▶ [Exercise passage]:
******

Are you scared of making mistakes? What’s the upside of failing?
One kind of discomfort you must overcome to stay focused on your goals is making painful mistakes, argues Adam Grant. Perfecting a skill or achieving a goal requires learning from the mistakes you made to get there.
Check out how to learn from your mistakes without being too hard on yourself.
Making Mistakes
Most learners do whatever they can to avoid awkward, uncomfortable failures when acquiring a new skill. However, doing so sets them up for inevitable failure. Why? To learn anything, you have to practice it before you’re good at it. This is naturally uncomfortable and sometimes downright embarrassing, so most learners avoid this kind of practice. They prepare indefinitely or try to teach themselves solely through abstract theory, in hopes that they can become competent without trying and failing along the way.

******

▶ [Task instructions]:
- 1) List every sentence in the passage on making mistakes that ends with a question mark, in order.
- 2) According to the passage on making mistakes, what does perfecting a skill or achieving a goal require?

******

Simulation summary

Formula  Symmetry  Case  experiment  Method  Remark  Result
LaOsSi3  I4mm, No. 107  -  -  optPBE-vdW  without LO-TO splitting  ω_max(Γ) 380 cm⁻¹
Cd5OS4  I-4m2, No. 119  -  -  HSE06  -  lowest optical phonon frequency at Γ (imaginary shown as negative) 40.70 cm⁻¹
Zr6AlO  R-3, No. 148  -  -  MACE-MPA-0 (machine-learned potential)  -  VRH shear modulus G 24.49 GPa; modulus of elasticity (Hill average) 67.91 GPa; c11 154.3 GPa; c12 76.65 GPa; c13 61.44 GPa; c33 190.5 GPa
NbAs  I41md, No. 109  (100) plane strained biaxially by +2.4%  unstrained NbAs (non-centrosymmetric body-centred tetragonal (NbAs type), I41md): highest zone-centre phonon 268.2 cm⁻¹ (single crystal, 300 K, polarized micro-Raman)  r2SCAN  without LO-TO splitting  ω_max(Γ) 260 cm⁻¹
Pt  Fm-3m, No. 225  +1% strain applied along the [111] axis  unstrained Pt (fcc, Fm-3m): resistivity 9.8 μΩ cm (273 K)  r2SCAN  -  room-temperature resistivity 10 μΩ cm
Zr2PdAu  P4/mmm  -  -  PET-MAD-S 1.6 (machine-learned potential)  -  average volume per atom 19 Å³/atom
MgSb2F12  P-1, No. 2  -  -  PET-MAD-S 1.6+D3(BJ) (machine-learned potential)  -  formation energy from the elements -2.8 eV atom⁻¹
NbCoSi  F-43m, No. 216  -  -  HSE06  -  calculated band gap 1.6 eV
MgZnGa  I4mm  -  -  PBEsol  -  c44 16.01 GPa; direction-averaged Drude plasma frequency 9.639 eV; intraband plasma frequency ω_p (E ∥ ab) 10.04 eV; ω_p ∥ c 8.794 eV; orientationally averaged ρλ figure of merit 7.606 10⁻¹⁶ Ω m²; resistivity–mean free path product in the basal plane 7.037 10⁻¹⁶ Ω m²
GdAgO2  R-3m, No. 166  -  -  PBEsol  -  formation energy from the elements -2.2 eV atom⁻¹
CaRh2GaSi  I4mm, No. 107  -  -  PET-OMat-S (machine-learned potential)  -  formation energy from the elements -0.8 eV atom⁻¹
Cd2Zn3Se3Te2  R3m, No. 160  (11-20) plane strained biaxially by -1%  -  r2SCAN  -  unit cell dimension a 4.230 angstrom; unit cell dimension c 52.05 angstrom; crystallographic density D_x 5.587 g/cm³; ⟨d_NN⟩ 2.541 angstrom; shortest Te nearest-neighbour distance 2.609 angstrom; longest Te bond length in the first coordination shell 2.781 angstrom
HfTi2AlC4  Pmmm  on the lattice of HfZr2AlC4  -  LAK  -  DOS within ~0.2 eV of E_F 0.369 states/eV per atom
In3BN4  P-43m  at 6 GPa  -  r2SCAN  doubtful: the gap is so narrow that the bands may be crossed or inverted  calculated band gap 0.1 eV
MgSnF6  R-3, No. 148  -  -  MS0  -  calculated minimum vertical band gap 6.169 eV
LiCuAl2Se4  I-4  -  -  PET-MAD-S 1.6 (machine-learned potential)  without LO-TO splitting  ω_max(Γ) 379 cm⁻¹
Rh8PdPt  P4/m  -  -  HSE06  -  DOS within ~0.2 eV of E_F 1.000 states/eV per atom
Zn2SnGeO6  R3, No. 146  -  -  rev-vdW-DF2  -  harmonic average of the effective mass of holes over crystal directions 2.331 m₀
δ-Ni2Al3  P-3m1  -  -  EAM (force field)  -  highest Gamma-point phonon wavenumber of the calculated cell 316.2 cm⁻¹
Mg2Pd3Sn2  R3m, No. 160  -  -  r2SCAN  -  formation energy from the elements -0.6 eV atom⁻¹
Ge2Si3C2  R3m  at 2 GPa  -  HSE06  -  average volume per atom 15 Å³/atom
chalcopyrite ZnSiN2  -  +2% (110) biaxial strain, out-of-plane dimension fixed  -  HISS  -  lowest optical phonon frequency at Γ (imaginary shown as negative) 186.4 cm⁻¹
MgSiF6  Fm-3m, No. 225  -  -  HSE06  -  calculated band gap 10.0 eV
Cs3ZnF6  P-1, No. 2  -  -  vdW-DF3-opt1  -  average volume per atom 20 Å³/atom
KTlSeS  Ima2, No. 46  +0.75% strain applied along the [010] axis  -  PBEsol  doubtful  ⟨ε_∞⟩ 6.928; n_avg (long-wavelength limit, mean over directions) 2.632
Ag2Al  Cmmm, No. 65  -  -  vdW-DF2  -  lowest optical phonon frequency at Γ (imaginary shown as negative) 41.77 cm⁻¹
Ti5Te  Cmmm, No. 65  pressure: 8 GPa  -  PBEsol  -  lowest optical phonon frequency at Γ (imaginary shown as negative) -80.70 cm⁻¹
Sr4Mg2Sb3As  Cm, No. 8  -  -  HSE12s+SOC  -  calculated minimum vertical band gap 1.413 eV
K3PS3  R3m, No. 160  -  -  HSE06  -  formation energy from the elements -1.0 eV atom⁻¹
Hf2ZrGa3Al6  Fmmm, No. 69  -  -  MS2  doubtful: it includes the strain energy of another functional's geometry  formation energy from the elements -0.5 eV atom⁻¹
CsKSeS  P3m1, No. 156  -  -  HSE06  -  calculated band gap 2.2 eV
TaNb5As2P4  Imm2  -3% biaxial strain in the (001) plane  -  PBEsol  -  lowest optical phonon frequency at Γ (imaginary shown as negative) 58.22 cm⁻¹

******

▶ [Answers to this exercise]:
- 1)
- Are you scared of making mistakes?
- What’s the upside of failing?
- Why?

- 2) Learning from the mistakes you made to get there.